The year over year increase was lower than I target for organic dividend growth of my holdings.  However, nearly 6% organic dividend growth is still solid considering two of my holdings did not increase dividends in that time, EOG Resources (EOG) and General Electric (GE), and two holdings had sub-par dividend growth, Phillip Morris (PM) and Wal-Mart Stores (WMT).  Overall I'm happy to be "disappointed" with almost 6% organic dividend growth.

Loyal3 Portfolio

The Loyal3 portion of my portfolio showed an excellent quarter over quarter increase of 100.2%.  Although that was thanks in large part to Disney's (DIS) semi-annual dividend that falls in January and July.  That same semi-annual dividend led to a decline in year over year comparisons because January 2015's dividend from Disney was an annual payment, they swapped to semi-annual during 2015.  Year over year there was an 11.8% decline but on a constant payout basis there was a strong 13.6% increase in dividends received.

Roth IRA Portfolio

My Roth IRA portfolio gives a purer view of dividend growth investing at work as I have not contributed capital to the portfolio since October 2012.  Since my dividends are small I opt to automatically reinvest dividends instead of pooling them with new capital.  From dividend increases and dividend reinvestment the January dividends showed a 21.9% increase compared to October 2015 and a solid 8.7% rise from the year ago period.

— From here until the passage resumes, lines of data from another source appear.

At the r2SCAN level, Ga5InP3Sb3 (P3m1, No. 156) (-2% (11-20) biaxial strain) shows an E_strain of 8.868 meV/atom and an average in-plane stress (tensile positive) of -2.837 GPa.
According to PBEsol, CdMg4S6Zn (C2/m, No. 12) has a formation energy of -1.17 eV per atom.
At the SevenNet-l3i5 (machine-learned potential) level, AgAlMgTe3 (Cm, No. 8) shows a formation energy of -0.53 eV per atom.
According to r2SCAN, BaNiO2S2Sr2 (P1, No. 1) has a computed band gap of 1.19 eV.
At the TM level, AgAuCu4 (F-43m, No. 216) (with the lattice vectors of AuCu4In) shows a near-Fermi-level density of states (DOS, window half-width ≈ 0.2 eV) of 0.335 states/eV per atom.
At the HSE06 level, Au5Ru (Cmmm, No. 65) (remark: doubtful: the cell isn't fully relaxed) shows a wavenumber of the lowest-lying optical phonon at the Brillouin zone centre (negative if imaginary) of 64.34 cm⁻¹.
According to PBEsol, AlCdGa2La (I-4m2, No. 119) has a basal-plane ρλ of 20.59 10⁻¹⁶ Ω m², a ρλ along the c-axis of 13.71 10⁻¹⁶ Ω m², a Poisson's ratio (Voigt–Reuss–Hill average) of 0.271, a polycrystalline longitudinal sound velocity of 4.427 km/s, a vt (polycrystal) of 2.479 km/s and an elastic-constant Debye temperature TD of 299.0 K.
According to HSEsol, Sc8Zr2LiZn (I4/mmm) has a near-Fermi-level density of states (DOS, window half-width ≈ 0.4 eV) of 0.869 states/eV per atom.
According to SevenNet-0 (machine-learned potential), AlAs6In5 (R3, No. 146) has a wavenumber of the lowest-lying optical phonon at the Brillouin zone centre (negative if imaginary) of 50.18 cm⁻¹.
At the AM05 level, Al3GaGe4Mn4 (I4mm, No. 107) shows a near-Fermi-level density of states (DOS, window half-width ≈ 0.4 eV) of 0.594 states/eV per atom, a spin polarization ratio near the Fermi energy of -41.70 % and a max. atomic spin moment ms of 1.680 μ_B.
At the rVV10 level, Y4AsP2Se (P2/m) (+1.5% biaxial strain in the (001) plane) shows a cell volume per atom of 24.4 A^3/atom.
According to r2SCAN, sinoite (disilicon dinitride oxide) (+4.5% (001) biaxial strain) has a maximum first-shell bond length around silicon of 1.771 angstrom and a strain component in the direction normal to (001) of -1.675 %.
At the r2SCAN+rVV10 level, CuV2O4 (Fd-3m) (remark: not the ground state) shows a computed band gap of 0.00 eV.
According to PBEsol, Ge2Ta2WZr (I4mm, No. 107) has a cell volume per atom of 17.2 A^3/atom.
According to r2SCAN+D3(BJ), AsF3 (arsenic trifluoride) (Ama2, No. 40) has a cell volume per atom of 16.5 A^3/atom.
At the PBEsol level, MgSnHg2S4 (I-42m) (remark: doubtful: the cell is unstable against strain in DFT) shows a c11 of 63.37 GPa, a c12 of 52.61 GPa, a c13 of 46.88 GPa, a c33 of 55.63 GPa and a c44 of -13.01 GPa.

Dividend Raises During the Month

A total of 3 of my holdings announced dividend raises during January which is dividend growth investing at work.  You mean a company I own a piece of, albeit tiny, wants to pay out more of their profits to me just because I own part of the company?  Sign me up!  There was a trifecta of increases from my REIT holdings with raises announced by Omega Healthcare Investors (OHI), Realty Income (O) and HCP Inc. (HCP).  Combined the dividend increases added $14.38 to my forward dividends without me doing any extra.

Looking Forward

The forward 12-month dividends for my FI Portfolio are at $5,506.95.  Forward dividends in my Loyal3 portfolio ended the month at $60.99 bringing the total taxable account forward dividends to $5,567.95.  My Roth IRA's forward 12-month dividends are up to $272.64 due to dividend reinvestment.

Monthly Average

Below is the chart showing the monthly dividend totals for each year that I've been investing as well as the monthly average.  It's not always an increase as some companies have odd payout schedules and eventually some positions will get dropped, but the long-term trend is what matters.  The rolling 3-month average of my FI Portfolio is at $509.41.  That's about a $17 increase from where my year to date average was at the end of 2015.  With more contributions/investments and expected dividend increases the gap should continue to widen.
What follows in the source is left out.